Really nice article, which I think fits well with PS and all it stands-for.
I have a real hankering for a few, XL antique or vintage rugs. Style is of course subjective, but I think they sit just as nicely as an item of contrast and conversation in a modern home, as they do in an older place.
I’m worried about my naivety though as it is quite a minefield, so I’m concerned about making a bad purchase, especially when you’re likely looking at £5k + for a larger piece.
This therefore is very timely and perhaps Bruce and the team are a good place to start (and hopefully end).
I’d certainly say so Ant, yes. They’re one of the very few teams in interior decoration that have felt to me like the kind of brand/shop/craftsman you get on PS generally
This was great Simon. As a fellow rug enthusiast (writing this from on top of my hand woven, not antique Heriz) it was fun to read your connections between handcrafted clothes and handcrafted rugs.
Lovely, good to hear Peter
I do love oriental rugs like these, but havent had the chance to invest, since I am still havent bought the home where I wanna raise my kids and grow old in. Until I have that place I find it hard to buy rugs of the right size, since this varies with the size of the room and also its layout. Perhaps I am overthinking it, as a large rug will always come in handy. But I find also that the colours need to be right. There are so many different shades of red, for instance, in these rugs, and not all are the right kind, that goes with all different kinds of furniture.

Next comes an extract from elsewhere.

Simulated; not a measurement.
{"formula": "Mn6Ni16As7", "space_group": "Fm-3m", "property": "orbital make-up of the electronic states", "method": {"name": "r²SCAN, with Löwdin's projections of the states", "program": "our DFT code", "known_error": "In our tests on 61 crystals, our DFT code and VASP agreed within 0.05 eV on a centre and 1 point on a share nine times in ten, but another choice of orbitals often changes a share by 10 to 60% of itself, and typically moves a centre by 0.1 eV, or by 0.3 for an early metal's d and 0.7 for a metal's p."}, "notes": ["Our DFT code projects the states on free atoms' orbitals, made orthogonal by Löwdin's method, and our own script averages over energy, so counts and shares are approximate.", "A shell's centre is the mean energy of the middle 80% of its filled states, over all its element's atoms, and its marks are the means around their 10% and 90% points. Its count includes its share of the bonds, so a formally empty shell has one too.", "Energies are from the Fermi level, and states are counted down to −12 eV, or −17 for As 4s and As 4p. A shell may have gaps between its marks, so its centre is a mean and needn't be a level. Weight in a distant band can pull a mark far out, and the centre too.", "Densities of states are of both spins, and are converged to about 5%, except beside narrow peaks and in dips. Those at the Fermi level are averaged over about 0.1 eV, so beside a steep edge they take in its tail.", "The rest of the states lies in shells that aren't named, such as most elements' outer s, or in no orbital, as between the atoms. Most metals' empty p shells aren't projected on, so their neighbours' counts and shares take in part of that weight.", "The remaining notes are on the crystal's structure and ground state.", "r²SCAN can give a metal moments that are too large, or that the real one lacks, and can choose the wrong order."], "caution": "The crystal's structure or ground state is in some doubt; see the notes after the results.", "values": {"filled_shells": {"Mn 3d": {"electrons_per_atom": 5.6, "centre_eV": -2.89, "lower_mark_eV": -4.5, "upper_mark_eV": -1.2}, "Ni 3d": {"electrons_per_atom": 8.9, "centre_eV": -2.2, "lower_mark_eV": -4.2, "upper_mark_eV": -0.9}, "As 4s": {"electrons_per_atom": 1.6, "centre_eV": -13.06, "lower_mark_eV": -13.9, "upper_mark_eV": -8.3}, "As 4p": {"electrons_per_atom": 3.9, "centre_eV": -5.63, "lower_mark_eV": -7.5, "upper_mark_eV": -1.9}}, "states_at_the_fermi_level_per_eV_per_atom": 0.42, "mean_states_per_eV_per_atom_in_ranges_from_the_fermi_level": {"−1.5 to 0 eV": 1.14, "−0.3 to 0 eV": 0.56, "0 to 0.3 eV": 0.33, "0 to 1.5 eV": 0.41}, "shares_at_the_fermi_level_percent": {"Ni 3d": 59, "Mn 3d": 14, "As 4p": 13, "As 4s": 2, "the rest": 13}, "states_at_the_fermi_level_per_eV_per_atom_of_its_element": {"Mn 3d": 0.29, "Ni 3d": 0.45, "As 4s": 0.03, "As 4p": 0.22}}, "structure": {"cell": {"a": 11.264}, "sites": [["Mn", "24e", 0.3138, 0, 0], ["Ni", "32f", 0.1178, 0.1178, 0.1178], ["Ni", "32f", 0.3343, 0.3343, 0.3343], ["As", "4a", 0, 0, 0], ["As", "24d", 0, 0.25, 0.25]], "relaxed_in": "r²SCAN", "starting_structure": "a measured one from the Crystallography Open Database"}, "ground_state": {"method": "r²SCAN", "program": "our DFT code", "energy_above_hull_meV_per_atom": 4, "magnetic_order": "ferromagnetic", "kind_of_order_is_decided_in_this_method": false}, "notes_on_the_results": {"notes": ["Within 1.5 eV of the Fermi level the density of states, per eV and atom and averaged over about 0.1 eV, is highest (2.33) at the lower end of that range. Within 1.5 eV of the Fermi level it is lowest (0.23) at +1.45 eV.", "The remaining notes are on the crystal's structure and ground state.", "The magnetic order is undecided, since the lowest states are too close to rank with confidence."]}, "run_times": {"this_property": ["Our DFT code, r²SCAN single point with density of states (29 atoms, 6×6×6 k-mesh, 10×10×10 k-mesh for the density of states, spin-polarised): 2.1 min on 16 vCPUs (AMD EPYC)."]}}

I think you’re right on colour – size won’t matter as much, but you don’t want furniture and rugs that don’s work together
Oriental rugs, rhymes with drugs. Love ’em. Like a garden in your living room and wonderful to think they are still made by hand. Bought some from Liberty and some on line with reasonable success. So adaptable but now I have run out of floor space!
You haven’t mentioned it but it bears emphasizing: not all “wool” rugs are all wool. Many will use cotton too. Cotton is to be avoided if one wants a rug that lasts. One can often identify cotton content by checking the fringes. If one sees cotton fringes, then the rug is partly cotton and should be avoided or, at least, one should never pay for it the price of an all wool rug.